This is what I said to myself this morning when I hit page 6 of the New York Times. Here was another moral crisis, beyond my power, that I nevertheless felt compelled to follow.
Every day, if you care at all about the fate of humanity, you come across a remote outpost somewhere on earth where crisis, injustice, an act of God or the iron fist of tyranny require you to pay heed and study up. I’ve had this problem since sixth grade, when Sister Caritas assigned me to do a report on Eritrea.
What the heck was Eritrea?
Of course, I found out. Eritrea was — and still is — an impoverished nation in the horn of Africa that shares a hostile border with Ethiopia.
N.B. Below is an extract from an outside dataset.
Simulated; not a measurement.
{"formula": "SrCeAgSe3", "space_group": "Cmcm", "property": "orbital make-up of the electronic states", "method": {"name": "r²SCAN+rVV10, with Löwdin's projections of the states", "program": "our DFT code", "known_error": "In our tests on 61 crystals, our DFT code and VASP agreed within 0.05 eV on a centre and 1 point on a share nine times in ten, but another choice of orbitals often changes a share by 10 to 60% of itself, and typically moves a centre by 0.1 eV, or by 0.3 for an early metal's d and 0.7 for a metal's p."}, "notes": ["Our DFT code projects the states on free atoms' orbitals, made orthogonal by Löwdin's method, and our own script averages over energy, so counts and shares are approximate.", "A shell's centre is the mean energy of the middle 80% of its filled states, over all its element's atoms, and its marks are the means around their 10% and 90% points. Its count includes its share of the bonds, so a formally empty shell has one too.", "Energies are from the valence-band top, and states are counted down to −12 eV, or −17 for Ce 5d and Se 4p. A shell may have gaps between its marks, so its centre is a mean and needn't be a level. Weight in a distant band can pull a mark far out, and the centre too.", "The shares of the highest filled and the lowest empty state are means over any states that are degenerate with them. Those within 0.3 eV can differ, since a flatter band nearby can outweigh that state.", "The rest of the states lies in shells that aren't named, such as most elements' outer s, or in no orbital, as between the atoms. Most metals' empty p shells aren't projected on, so their neighbours' counts and shares take in part of that weight.", "The empty d shell of Sr is projected on for the shares, and not for the counts.", "The d shells of Sr and Ce are wide enough to take in part of the neighbours' states, so their weight in the filled states can be too high.", "These states are calculated without spin–orbit coupling, which would split Ce 4f and Se 4p.", "The remaining notes are on the crystal's structure and ground state.", "r²SCAN leaves the 4f electron of trivalent Ce at the Fermi level, which can make an insulator a metal. A partly filled 4f shell has several states in r²SCAN, and a calculation can end in one that is up to 0.1 eV per atom above the lowest.", "r²SCAN+rVV10 can choose the wrong magnetic order, or give one to a crystal that really has none."], "caution": "The crystal's structure or ground state is in some doubt; see the notes after the results.", "values": {"filled_shells": {"Ag 4d": {"electrons_per_atom": 9.8, "centre_eV": -4.83, "lower_mark_eV": -5.5, "upper_mark_eV": -2.6}, "Ce 5d": {"electrons_per_atom": 1.9, "centre_eV": null, "lower_mark_eV": null, "upper_mark_eV": -1.9}, "Ce 4f": {"electrons_per_atom": 1.3, "centre_eV": -0.22, "lower_mark_eV": -2.0, "upper_mark_eV": 0.0}, "Se 4p": {"electrons_per_atom": 4.9, "centre_eV": -2.96, "lower_mark_eV": -5.0, "upper_mark_eV": -1.6}}, "shares_within_0.3_eV_of_the_valence_band_top_percent": {"Ce 4f": 99}, "shares_within_0.3_eV_of_the_conduction_band_bottom_percent": {"Ce 4f": 88, "Ce 5d": 5, "Sr 4d": 3, "Se 4p": 3, "the rest": 2}, "shares_of_the_highest_filled_state_percent": {"Ce 4f": 99, "Se 4p": 1}, "shares_of_the_lowest_empty_state_percent": {"Ce 5d": 60, "Sr 4d": 24, "Se 4p": 6, "Ag 4d": 3, "the rest": 6}}, "structure": {"cell": {"a": 4.258, "b": 13.767, "c": 10.965}, "sites": [["Ag", "4c", 0, 0.4752, 0.25], ["Sr", "4c", 0, 0.7541, 0.25], ["Ce", "4a", 0, 0, 0], ["Se", "4c", 0, 0.0906, 0.25], ["Se", "8f", 0, 0.3558, 0.0643]], "relaxed_in": "r²SCAN+rVV10", "starting_structure": "a calculated one from the Open Quantum Materials Database"}, "ground_state": {"method": "r²SCAN+rVV10", "program": "our DFT code", "energy_above_hull_meV_per_atom": 5, "magnetic_order": "antiferromagnetic", "kind_of_order_is_decided_in_this_method": false}, "notes_on_the_results": {"notes": ["Part of Ce 5d lies far down, among the s bands, which pull its lower mark down to −11.4 eV, and can pull its centre too, which comes out at −3.92 eV, so neither is given as a value.", "The remaining notes are on the crystal's structure and ground state.", "The magnetic order is undecided, since the states that were compared may fill their orbitals differently.", "Beside the open 4f shell of trivalent Ce, the gap in r²SCAN+rVV10 usually opens at the 4f levels, and one of this size was typically a third of HSE06's in our tests."]}, "run_times": {"this_property": ["Our DFT code, r²SCAN+rVV10 single point with density of states, 2 runs (24 atoms, 60 k-points, 280-point k-mesh for the density of states, spin-polarised): 5.1 to 7.5 min each on 16 vCPUs (Intel Xeon).", "Of these, the runs added for the analysis of the shells (methods run: r²SCAN+rVV10) used 82 vCPU-minutes.", "Of these, the runs added for the analysis of the band edges (methods run: r²SCAN+rVV10) used 2.0 vCPU-hours.", "A calculation may also rest on runs that weren't added for it."]}}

My report came pretty much totally from the Encyclopedia Brittanica. It was superficial and non-contemporaneous but thorough enough to garner an “A.” However, the long-term effect was to plant in my conscience an undying curiosity about not just Eritrea but also Ethiopia next door, Liberia on the west coast, Tanganyika, Cameroon and Upper Volta — the whole of tragic, battered, black and Arab Africa.
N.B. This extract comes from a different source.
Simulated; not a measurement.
{"formula": "Hf3ZrIn2C2", "space_group": "P3m1", "property": "relaxed structure and formation energy", "method": {"name": "r²SCAN", "program": "dft", "known_error": "On alloys and other crystals with few anions or none in our tests, it missed measured formation enthalpies by 0.05 eV per atom and volumes by 1.5% on average. Its competing phases and elements may have used any of our builds. Put on one zero, their energies agreed within 0.13 meV per atom in nine of ten, but about one magnetic run in fifty ended in another state."}, "notes": ["A learned potential took the relaxation's first steps, and DFT finished it. No distortion of lower symmetry was looked for, except any that an order of spins or orbitals brings, so the crystal may be unstable against one.", "The values with spin–orbit coupling rest on a further run, with no atom moved. All the others leave it out.", "The hull is built from a list of measured and predicted phases of these elements, in the same method. Most of those were relaxed by a learned potential and then loosely by DFT, which in a few left the potential's cell as it was.", "In our tests the cohesive energies of 22 transition metals missed by 0.4 eV per atom on average, and a compound carries its elements' errors in proportion.", "The states at the Fermi level are averaged over about 0.1 eV.", "A label such as Hf1 counts that element's sites, in the structure's order.", "Our list of phases has no other structure of this formula, so none was compared."], "structure": {"cell": {"a": 3.326, "c": 14.856}, "sites": [["Hf", "1a", 0, 0, 0], ["Hf", "1a", 0, 0, 0.334], ["Hf", "1b", "1/3", "2/3", 0.4975], ["Zr", "1b", "1/3", "2/3", 0.8343], ["In", "1a", 0, 0, 0.6649], ["In", "1b", "1/3", "2/3", 0.1673], ["C", "1c", "2/3", "1/3", 0.4158], ["C", "1c", "2/3", "1/3", 0.9199]], "relaxed_in": "r²SCAN", "before_relaxation": {"source": "a calculated one from the Open Quantum Materials Database", "space_group": "P3m1", "cell": {"a": 3.335, "c": 14.955}, "sites": [["Hf", "1a", 0, 0, 0], ["Hf", "1a", 0, 0, 0.3357], ["Hf", "1b", "1/3", "2/3", 0.4983], ["Zr", "1b", "1/3", "2/3", 0.8351], ["In", "1a", 0, 0, 0.6658], ["In", "1b", "1/3", "2/3", 0.1681], ["C", "1c", "2/3", "1/3", 0.4171], ["C", "1c", "2/3", "1/3", 0.9206]]}}, "values": {"formation_energy_eV_per_atom": -0.822, "energy_above_hull_meV_per_atom": 1, "cohesive_energy_eV_per_atom": 6.42, "band_gap_eV": 0.0, "states_at_fermi_level_per_eV_per_atom": 0.24, "unenhanced_sommerfeld_coefficient_mJ_per_K2_per_mol_of_atoms": 0.56, "density_g_per_cm3": 10.27, "volume_Å3_per_atom": 17.79, "magnetic_order": "none", "formation_energy_with_spin_orbit_eV_per_atom": -0.825, "band_gap_with_spin_orbit_eV": 0.0, "states_at_fermi_level_with_spin_orbit_per_eV_per_atom": 0.24, "dimensions_of_bonding": 3, "is_polar": true, "nearest_neighbours_Å": {"Hf–C": 2.26, "Zr–C": 2.3, "Hf–In": 3.13}, "neighbours": {"Hf1": "3 C at 2.26 Å, 3 Zr at 3.12 Å, 3 In at 3.14 Å and 6 Hf at 3.33 Å", "Hf2 and Hf3": "3 C at 2.27 Å, 9 Hf at 3.10 to 3.33 Å and 3 In at 3.13 to 3.14 Å", "Zr": "3 C at 2.30 Å, 3 Hf at 3.12 Å, 3 In at 3.17 Å and 6 Zr at 3.33 Å", "In1": "3 Hf at 3.14 Å, 3 Zr at 3.17 Å and 6 In at 3.33 Å [anticuboctahedron]", "In2": "6 Hf (3 at 3.13 and 3 at 3.14 Å) and 6 In at 3.33 Å [anticuboctahedron]", "C1": "6 Hf at 2.27 Å [CHf₆ octahedron, angles 86 to 94°]", "C2": "3 Hf at 2.26 Å and 3 Zr at 2.30 Å [CHf₃Zr₃ octahedron, angles 86 to 95°]"}, "lowest_mixture_of_other_formulas": [{"formula": "Hf4Zr2In3C3", "space_group": "C2/c", "share_of_atoms": 0.75, "formation_energy_eV_per_atom": -0.825, "structure_is_from": "OQMD"}, {"formula": "Hf2InC", "space_group": "P6_3/mmc", "share_of_atoms": 0.25, "formation_energy_eV_per_atom": -0.819, "structure_is_from": "the Materials Project"}], "energy_above_that_mixture_meV_per_atom": 1}, "notes_on_the_results": {"notes": ["Through its 3 C, Hf1 shares edges with 3 Zr, and corners with 6 Hf (Hf–C–Hf 95°) and 3 Zr. Through their 3 C, Hf2 and Hf3 each share edges with 3 Hf, and corners with 9 Hf (Hf–C–Hf 94 to 180°). Through its 3 C, Zr shares edges with 3 Hf, and corners with 3 Hf and 6 Zr (Zr–C–Zr 92°). That count leaves out In.", "The formation energy is relative to hcp Hf, ω-Zr (lower in r²SCAN than its usual form), tetragonal In and graphite.", "No lower state came from starting with parallel spins."]}, "run_times": {"relaxation_and_ground_state": ["The learned potential PET-MAD, first guess at the structure, which DFT may not use (8 atoms): 11 s on 4 vCPUs (AMD EPYC).", "r²SCAN single point, 5 runs (8 atoms): from 16 s (324 k-points, light settings) to 53 s (900 k-points) on 4 vCPUs (Intel Xeon), summing to 2.6 min.", "r²SCAN relaxation (8 atoms, 288 k-points, 5 steps): 42 s on 4 vCPUs (Intel Xeon).", "r²SCAN single point with band energies (8 atoms, 432 k-points, bands at 182 k-points): 18 s on 16 vCPUs (Intel Xeon).", "r²SCAN single point with density of states (8 atoms, 162 k-points, 1,296-point k-mesh for the density of states): 28 s on 4 vCPUs (Intel Xeon).", "r²SCAN+SOC single point with density of states (8 atoms, 162 k-points, 1,296-point k-mesh for the density of states): 37 s on 16 vCPUs (Intel Xeon).", "Together these used 30 vCPU-minutes."]}}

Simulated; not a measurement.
{"formula": "Ca2Au7Sn", "space_group": "P-4m2", "property": "orbital make-up of the electronic states", "method": {"name": "r²SCAN, with Löwdin's projections of the states", "program": "our DFT code", "known_error": "In our tests on 61 crystals, our DFT code and VASP agreed within 0.05 eV on a centre and 1 point on a share nine times in ten, but another choice of orbitals often changes a share by 10 to 60% of itself, and typically moves a centre by 0.1 eV, or by 0.3 for an early metal's d and 0.7 for a metal's p."}, "notes": ["Our DFT code projects the states on free atoms' orbitals, made orthogonal by Löwdin's method, and our own script averages over energy, so counts and shares are approximate.", "A shell's centre is the mean energy of the middle 80% of its filled states, over all its element's atoms, and its marks are the means around their 10% and 90% points. Its count includes its share of the bonds, so a formally empty shell has one too.", "Energies are from the Fermi level, and states are counted down to −12 eV, or −17 for Sn 5s and Sn 5p. A shell may have gaps between its marks, so its centre is a mean and needn't be a level. Weight in a distant band can pull a mark far out, and the centre too.", "Densities of states are of both spins, and are converged to about 5%, except beside narrow peaks and in dips. Those at the Fermi level are averaged over about 0.1 eV, so beside a steep edge they take in its tail.", "The empty d shell of Ca is projected on for the shares, and not for the counts.", "The d shell of Ca is wide enough to take in part of the neighbours' states, so its weight at the Fermi level can be too high.", "These states are calculated without spin–orbit coupling, which would split Au 5d and Sn 5p."], "caution": "Some of these results are doubtful; see the notes after them.", "values": {"filled_shells": {"Au 5d": {"electrons_per_atom": 9.8, "centre_eV": -4.58, "lower_mark_eV": -6.1, "upper_mark_eV": -2.8}, "Sn 5s": {"electrons_per_atom": 1.7, "centre_eV": -7.33, "lower_mark_eV": -10.0, "upper_mark_eV": -1.6}, "Sn 5p": {"electrons_per_atom": 3.0, "centre_eV": -3.64, "lower_mark_eV": -6.9, "upper_mark_eV": -0.5}}, "states_at_the_fermi_level_per_eV_per_atom": 0.33, "mean_states_per_eV_per_atom_in_ranges_from_the_fermi_level": {"−1.5 to 0 eV": 0.28, "−0.3 to 0 eV": 0.29, "0 to 0.3 eV": 0.34, "0 to 1.5 eV": 0.38}, "shares_at_the_fermi_level_percent": {"Sn 5p": 16, "Ca 3d": 16, "Au 5d": 15, "Sn 5s": 2, "the rest": 51}, "states_at_the_fermi_level_per_eV_per_atom_of_its_element": {"Ca 3d": 0.26, "Au 5d": 0.07, "Sn 5s": 0.074, "Sn 5p": 0.54}}, "structure": {"cell": {"a": 4.049, "c": 13.296}, "sites": [["Ca", "2g", 0, 0.5, 0.2424], ["Au", "1a", 0, 0, 0], ["Au", "1b", 0.5, 0.5, 0], ["Au", "1c", 0.5, 0.5, 0.5], ["Au", "2g", 0, 0.5, 0.6527], ["Au", "2g", 0, 0.5, 0.8521], ["Sn", "1d", 0, 0, 0.5]], "relaxed_in": "r²SCAN", "starting_structure": "a calculated one from the Alexandria database"}, "ground_state": {"method": "r²SCAN", "program": "our DFT code", "energy_above_hull_meV_per_atom": 45, "magnetic_order": "none"}, "notes_on_the_results": {"notes": ["Within 1.5 eV of the Fermi level the density of states, per eV and atom and averaged over about 0.1 eV, is highest (0.46) at +0.60 eV. Within 1.5 eV of the Fermi level it is lowest (0.18) at −1.25 eV.", "The rest of the states lies in shells that aren't named, such as most elements' outer s, or in no orbital, as between the atoms. At the Fermi level it is so large that the named shells are a poor description. Most metals' empty p shells aren't projected on, so their neighbours' counts and shares take in part of that weight."]}, "run_times": {"this_property": ["Our DFT code, r²SCAN single point with density of states, 2 runs (10 atoms, 243 k-points, 1,280-point k-mesh for the density of states): 29 to 31 s each on 16 vCPUs (AMD EPYC).", "Of these, the runs added for the analysis of the shells (methods run: r²SCAN) used 8.3 vCPU-minutes.", "Of these, the runs added for the analysis of the Fermi level (methods run: r²SCAN) used 7.7 vCPU-minutes.", "A calculation may also rest on runs that weren't added for it."]}}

In high school, this need-to-know gnawed deeper into my psyche when famine and genocide erupted in Biafra. Africa-angst became a lifelong obligation. Not that I could do much about Africa’s travails, but I felt a duty to at least notice.
Then it spread. My newspaper compulsion — sometimes three or four a day — made me aware of heartbreak on every continent, even Antarctica (the extinction of the great auk!). I followed the Hungarian uprising — even read Michener’s chilling chronicle of that tragedy, The Bridge at Andau — and the Prague Spring, the war in Cyprus, the evacuations of Eniwetok, the overthrow of Allende, the postage stamps of San Marino, all that tsuris.
The unintended consequence of this guilty need to keep track and give a damn means that every morning’s trip through the Times (and the State Journal) (and the Post) is a sort of daily minefield where I find myself having to dredge up empathy over some new travesty, atrocity or conflagration halfway around the world.
Today, it was Sri Lanka, where suddenly a tiff among three corrupt big shots named Sirisena, Rajapaksa and Wickremeshinghe is threatening the whole structure of a fragile democracy. If they can’t settle their hash, Sri Lanka goes all to hell in a laksha ricebowl. And all I can do is think, “Jeez, guys! Come on!”
Even before my Sri Lanka dilemma, my conscience got bruised — on page 4 — by the mess in Myanmar. The governments of Bangladesh and Myanmar are planning to move 2,200 Muslim Rohingya refugees from a camp in Bangladesh back to the Myanmar “killing grounds” where army troops and Buddhist vigilantes slaughtered and raped 10,000 of them. The scale of this horror, impossible for me to truly grasp, is summed up in the fact that the Rohingya would rather linger in Bangladesh, one of the most wretched backwaters on earth, than go home.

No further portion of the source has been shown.